An Israeli cabinet decision to increase the number of West Bank settlements eligible for state benefits is a badly-timed blow to the newly-resumed Israeli-Palestinian negotiations.
The Cabinet's vote Sunday to establish a new “national priority” list that included a record 90 settlements eligible for state benefits, among them several that had previously been seen as illegal even under Israeli law, raises doubts about how serious the government is about pursuing peace.
The decision was even more troubling when considered in the light of Prime Minister Benjamin Netanyahu’s willingness to release over 100 Palestinians convicted of violence and terrorism as part of the agreement that paved the way for a resumption of peace talks.
While agreeing to release the prisoners, Israeli media outlets reported that Netanyahu refused to freeze settlement building or accept that the talks should be conducted on an agreed basis that Israel’s border with a future Palestinian state should be drawn on the basis of the 1967 line plus land swaps.
This raises the question of whether the Netanyahu government values its ability to keep building settlements in areas that the Prime Minister himself has said will have to be evacuated as part of a peace agreement more than it cares about the lives of those potentially put at risk by the release of violent offenders.

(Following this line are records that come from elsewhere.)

{"compound": "WSc", "space_group": "P4/nmm", "method": "SOGGA", "density of electronic states g(E) within roughly 0.2 eV on either side of the Fermi level [states/eV per atom]": 0.844, "mean Fermi speed [10⁵ m/s]": 3.148}
{"compound": "AlGaCu", "space_group": "P4/nmm", "method": "HSE", "density of electronic states g(E) within roughly 0.2 eV on either side of the Fermi level [states/eV per atom]": 0.239}
{"compound": "BiTeSe4", "space_group": "P2/m", "system": "2D sheet, 1 layer", "method": "r2SCAN+D3(BJ)", "density of electronic states g(E) within roughly 0.2 eV on either side of the Fermi level [states/eV per atom]": 0.539}
{"compound": "La4Te3S", "space_group": "R-3m", "system": "(11-20) surface, 10.9 Å film", "method": "r2SCAN+rVV10", "density of electronic states g(E) within roughly 0.2 eV on either side of the Fermi level [states/eV per atom]": 0.764}
{"compound": "NpCu2Ge2", "space_group": "I4/mmm", "measured": "ordered moment = 1.2 μB (ThCr2Si2 type, for Np)", "method": "r²SCAN", "density of electronic states g(E) within roughly 0.2 eV on either side of the Fermi level [states/eV per atom]": 0.847, "spin polarisation near the Fermi level [%]": 73.18, "maximum local spin moment [μB]": 3.707}
{"compound": "GdMn2Si2", "space_group": "I4/mmm", "method": "GGA-PBEsol", "density of electronic states g(E) within roughly 0.2 eV on either side of the Fermi level [states/eV per atom]": 0.536, "spin polarisation near the Fermi level [%]": -4.75, "maximum local spin moment [μB]": 6.938}
{"compound": "(110) Pt5Cr surface", "space_group": "P4/mmm", "system": "7.7 Å film", "method": "HSE", "density of electronic states g(E) within roughly 0.2 eV on either side of the Fermi level [states/eV per atom]": 0.534, "spin polarisation near the Fermi level [%]": 20.64, "maximum local spin moment [μB]": 3.891}
{"compound": "GaAuZr", "system": "thin (110)-oriented layer, about 13 Å thick, with Tl for the outermost Ga", "method": "LDA", "density of electronic states g(E) within roughly 0.2 eV on either side of the Fermi level [states/eV per atom]": 0.653}
{"compound": "(11-20) AuV4C2S surface", "space_group": "P-6m2", "system": "7.5 Å film", "method": "HSE", "density of electronic states g(E) within roughly 0.2 eV on either side of the Fermi level [states/eV per atom]": 0.349}
{"compound": "AlInPd2", "system": "thin (110)-oriented layer, about 9 Å thick, with Zn for the outermost Al", "method": "WC", "remark": "doubtful", "density of electronic states g(E) within roughly 0.2 eV on either side of the Fermi level [states/eV per atom]": 0.411}
{"compound": "Ga3PdIr2", "space_group": "P4/mmm", "method": "HISS", "density of electronic states g(E) within roughly 0.2 eV on either side of the Fermi level [states/eV per atom]": 0.160}
{"compound": "(110) Bi2AgF8 surface", "space_group": "C2/m", "system": "10.5 Å film", "method": "GGA-PBEsol", "density of electronic states g(E) within roughly 0.2 eV on either side of the Fermi level [states/eV per atom]": 0.286}
{"compound": "SnZr3", "system": "thin (001)-oriented layer, about 10 Å thick", "method": "GGA-PBEsol", "density of electronic states g(E) within roughly 0.2 eV on either side of the Fermi level [states/eV per atom]": 1.254}
{"compound": "(10-11) Ni3Ir2 surface", "space_group": "R-3m", "system": "6.8 Å film", "method": "r²SCAN", "density of electronic states g(E) within roughly 0.2 eV on either side of the Fermi level [states/eV per atom]": 1.103, "spin polarisation near the Fermi level [%]": -33.06, "maximum local spin moment [μB]": 0.976}
{"compound": "(100) ScYSi surface", "space_group": "I4/mmm", "system": "4.2 Å film", "method": "GGA-PBEsol", "density of electronic states g(E) within roughly 0.2 eV on either side of the Fermi level [states/eV per atom]": 1.506}
{"compound": "CrRu2", "space_group": "P63/mmc", "system": "(10-10) surface, 10.7 Å film", "method": "r²SCAN", "remark": "doubtful", "density of electronic states g(E) within roughly 0.2 eV on either side of the Fermi level [states/eV per atom]": 0.853, "spin polarisation near the Fermi level [%]": 3.35, "maximum local spin moment [μB]": 3.124}
{"compound": "(010) TiZr2C2 surface", "space_group": "C2/m", "system": "4.7 Å film", "method": "HSE", "density of electronic states g(E) within roughly 0.2 eV on either side of the Fermi level [states/eV per atom]": 0.561}
{"compound": "(11-20) NbZr2HfN4 surface", "space_group": "R3m", "system": "4.8 Å film", "method": "HSE03", "density of electronic states g(E) within roughly 0.2 eV on either side of the Fermi level [states/eV per atom]": 0.411}
{"compound": "Mg2Pt", "space_group": "I4/mcm", "method": "r2SCAN+SOC", "remark": "doubtful", "density of electronic states g(E) within roughly 0.2 eV on either side of the Fermi level [states/eV per atom]": 0.194}
{"compound": "InZnAgTi", "space_group": "P4mm", "method": "v2-sregTM", "density of electronic states g(E) within roughly 0.2 eV on either side of the Fermi level [states/eV per atom]": 0.555, "mean Fermi speed [10⁵ m/s]": 3.907}
{"compound": "Al3Cu2NiHf2Sc", "space_group": "Amm2", "method": "GGA-PBEsol", "density of electronic states g(E) within roughly 0.2 eV on either side of the Fermi level [states/eV per atom]": 0.648, "G_VRH [GPa]": 62.78, "E_Hill [GPa]": 162.6, "Poisson's ratio (Hill)": 0.295, "longitudinal wave velocity of the polycrystalline aggregate [km/s]": 5.251, "transverse wave speed c_T in a polycrystalline solid [km/s]": 2.830}
{"compound": "In3Ga2PSb4", "space_group": "R3m", "method": "GGA-PBEsol", "density of electronic states g(E) within roughly 0.2 eV on either side of the Fermi level [states/eV per atom]": 0.093, "G_VRH [GPa]": 22.41, "E_Hill [GPa]": 58.11, "stiffness matrix element C11 [GPa]": 76.87, "stiffness matrix element C12 [GPa]": 32.99, "stiffness matrix element C13 [GPa]": 28.89}
{"compound": "(100) TiZrN surface", "space_group": "Pmmn", "system": "9.5 Å film", "method": "LDA", "density of electronic states g(E) within roughly 0.2 eV on either side of the Fermi level [states/eV per atom]": 0.839}
{"compound": "(11-20) Si4C surface", "space_group": "R-3m", "system": "7.0 Å film", "method": "vdW-DF3-opt2", "remark": "doubtful", "density of electronic states g(E) within roughly 0.2 eV on either side of the Fermi level [states/eV per atom]": 0.365}
{"compound": "(010) IrNb2HfO8 surface", "space_group": "Cmmm", "system": "10.2 Å film", "method": "r²SCAN", "remark": "doubtful: the run may have ended in a false, metastable or unconverged electronic or spin state", "density of electronic states g(E) within roughly 0.2 eV on either side of the Fermi level [states/eV per atom]": 0.159}
{"compound": "(101) PdMg2 surface", "space_group": "I4/mcm", "system": "8.4 Å film", "method": "r²SCAN", "density of electronic states g(E) within roughly 0.2 eV on either side of the Fermi level [states/eV per atom]": 0.358}
{"compound": "(11-20) AlTi4SiC2 surface", "space_group": "P-6m2", "system": "7.6 Å film", "method": "GGA-PBEsol", "density of electronic states g(E) within roughly 0.2 eV on either side of the Fermi level [states/eV per atom]": 0.604}
{"compound": "ZnAgHf", "space_group": "P4/nmm", "method": "MS0", "density of electronic states g(E) within roughly 0.2 eV on either side of the Fermi level [states/eV per atom]": 0.479}
{"compound": "(100) Ag8Au3 surface", "space_group": "C2/m", "system": "13.1 Å film", "method": "HISS", "density of electronic states g(E) within roughly 0.2 eV on either side of the Fermi level [states/eV per atom]": 0.241}
{"compound": "Rh", "system": "thin (0001)-oriented layer, about 13 Å thick, with Ru for the outermost Rh", "method": "EV93", "density of electronic states g(E) within roughly 0.2 eV on either side of the Fermi level [states/eV per atom]": 1.415}
{"compound": "(001) Ni4ScAs2 surface", "space_group": "P42/mnm", "system": "3.7 Å film", "method": "GGA-PBEsol", "density of electronic states g(E) within roughly 0.2 eV on either side of the Fermi level [states/eV per atom]": 0.912}
{"compound": "(11-20) VTiC2 surface", "space_group": "P63/mmc", "system": "7.4 Å film", "method": "WC", "density of electronic states g(E) within roughly 0.2 eV on either side of the Fermi level [states/eV per atom]": 0.527, "spin polarisation near the Fermi level [%]": 49.15, "maximum local spin moment [μB]": 1.113}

Cabinet member Amir Peretz, who was one of four ministers to abstain in the vote, said: “This is a political, not national priority which goes against efforts to promote peace,” he said. Peretz also noted that settlements were getting preferential treatment at the expense of struggling development communities within pre-1967 Israel which were not included.
J Street President Jeremy Ben-Ami said releasing violent prisoners was always wrenching for Israel and especially for the families of victims – but could be justified if it helped lead to a peace agreement that would end the conflict and guarantee Israel’s future as a democracy and a homeland for the Jewish people.